_Problem details:_ Take the material below and restate it word for word, stopping after the line in which "rVV10 gives YFeC2" occurs.

• • • • • • •

Calculated properties

PET-OMAD-S (machine-learned potential) predicts that V2CrFe (Fm-3m, cubic) ([110]–[001] shear strain: +3%) has a total energy per atom referenced to zero strain of 2.458 meV per atom and a shearing stress (τ) of 2.274 GPa.
rVV10 gives YFeC2 (P4/nmm) a calculated electronic band gap of 0.00 eV.
r²SCAN gives Ba2IrO4 (I4/mmm, tetragonal) (+1.6% equibiaxial strain in (100)) a lattice constant c of 13.57 Å, a density of 8.054 g/cm^3, a ⟨dNN⟩ of 2.235 Å, a d_min(Ir–first shell) of 1.980 Å, a d_max from Ir to its first coordination shell of 2.074 Å and an εzz (z normal to the (100) plane) of -1.254 %. As measured, unstrained Ba2IrO4 (K2NiF4-type layered perovskite, tetragonal, I4/mmm) has a = 4.03, c = 13.333 Å.
HSE gives ScPtCuGa (F-43m, cubic) a DOS within ~0.2 eV of EF of 0.388 states/eV per atom and a mean magnitude of the group velocity on the Fermi surface of 7.300 10⁵ m/s.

Simulation summary

[GGA-PBEsol] tetragonal Cs2AsBr5 (I4mm, #107), Va_Br (q = 0) defect (site 1 of 2), 32 atoms/cell: theoretical widest gap near the Fermi level = 0.943 eV, theoretical gap between filled and empty levels = 0.943 eV
[r²SCAN] tetragonal Mo3Nb2Hf (P4/mmm, #123), Ta_Nb defect, 1 in every 8 substituted: lattice constant a = 3.236 Å, lattice constant c = 9.823 Å, mean distance from the doped site to its 8 nearest neighbours = 2.786 Å, change in volume per atom = -0.007 %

formula & space group & system & functional & remark & result \\
\hline
Mg2Zn3S4Se & I-4m2 & - & vdW-DF2 & - & electron effective mass m* 0.18 mₑ \\
L12 SnPt3 & #221 & +2% (001) biaxial strain, out-of-plane dimension fixed & rev-vdW-DF2 & - & lowest zone-centre optic mode frequency (negative when imaginary) 67.47 1/cm \\
Ba3GeO5 & P-43m & - & rVV10 & doubtful & m_h* (harmonic average over directions) 1.063 mₑ \\
GaHf2C & #194 & - & rev-vdW-DF2 & - & volume per atom 16 Å^3/atom \\
Ti2Hf2As & #164 & - & DFT-HSE06 & - & compression modulus 112 GPa \\
AlTaNb & #74 & - & PET-OMat-S (machine-learned potential) & - & volume per atom 18 Å^3/atom \\
MgScTiCSn & #47 & - & DFT-PBEsol & - & density of electronic states g(E) within roughly 0.4 eV on either side of the Fermi level 0.565 states/eV per atom; max. Γ phonon freq. (computed cell) 611.9 1/cm; mixing energy relative to MgSc2CSn and MgTi2CSn in the P4/mmm structure 18.08 meV/atom \\
WNb5C3 & #156 & - & rMS-RPBEl & - & E_f -0.5 eV/atom \\
Ba2FeO2F2 & I4/mmm & - & r2SCAN-L & - & density of electronic states g(E) within roughly 0.2 eV on either side of the Fermi level 0.266 states/eV per atom; spin polarization near E_F -75.66 %; largest local spin magnetic moment μ_spin 3.315 Bohr magnetons \\
Sn3In5Ni4 & #215 & - & DFT-HSE06 & doubtful & mixing energy relative to NiSn2 and NiIn2 in the Fm-3m structure -30.19 meV/atom \\
Pb3S2Se & #164 & - & HISS+SOC & - & theoretical band gap E_g 0.3 eV \\
Li2O & Fm-3m & +2.4% biaxial strain in the (110) plane & DFT-HSE06 & - & theoretical E_g^dir 6.785 eV \\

• • • • • • •

_Exercise response:_
Calculated properties

PET-OMAD-S (machine-learned potential) predicts that V2CrFe (Fm-3m, cubic) ([110]–[001] shear strain: +3%) has a total energy per atom referenced to zero strain of 2.458 meV per atom and a shearing stress (τ) of 2.274 GPa.
rVV10 gives YFeC2 (P4/nmm) a calculated electronic band gap of 0.00 eV.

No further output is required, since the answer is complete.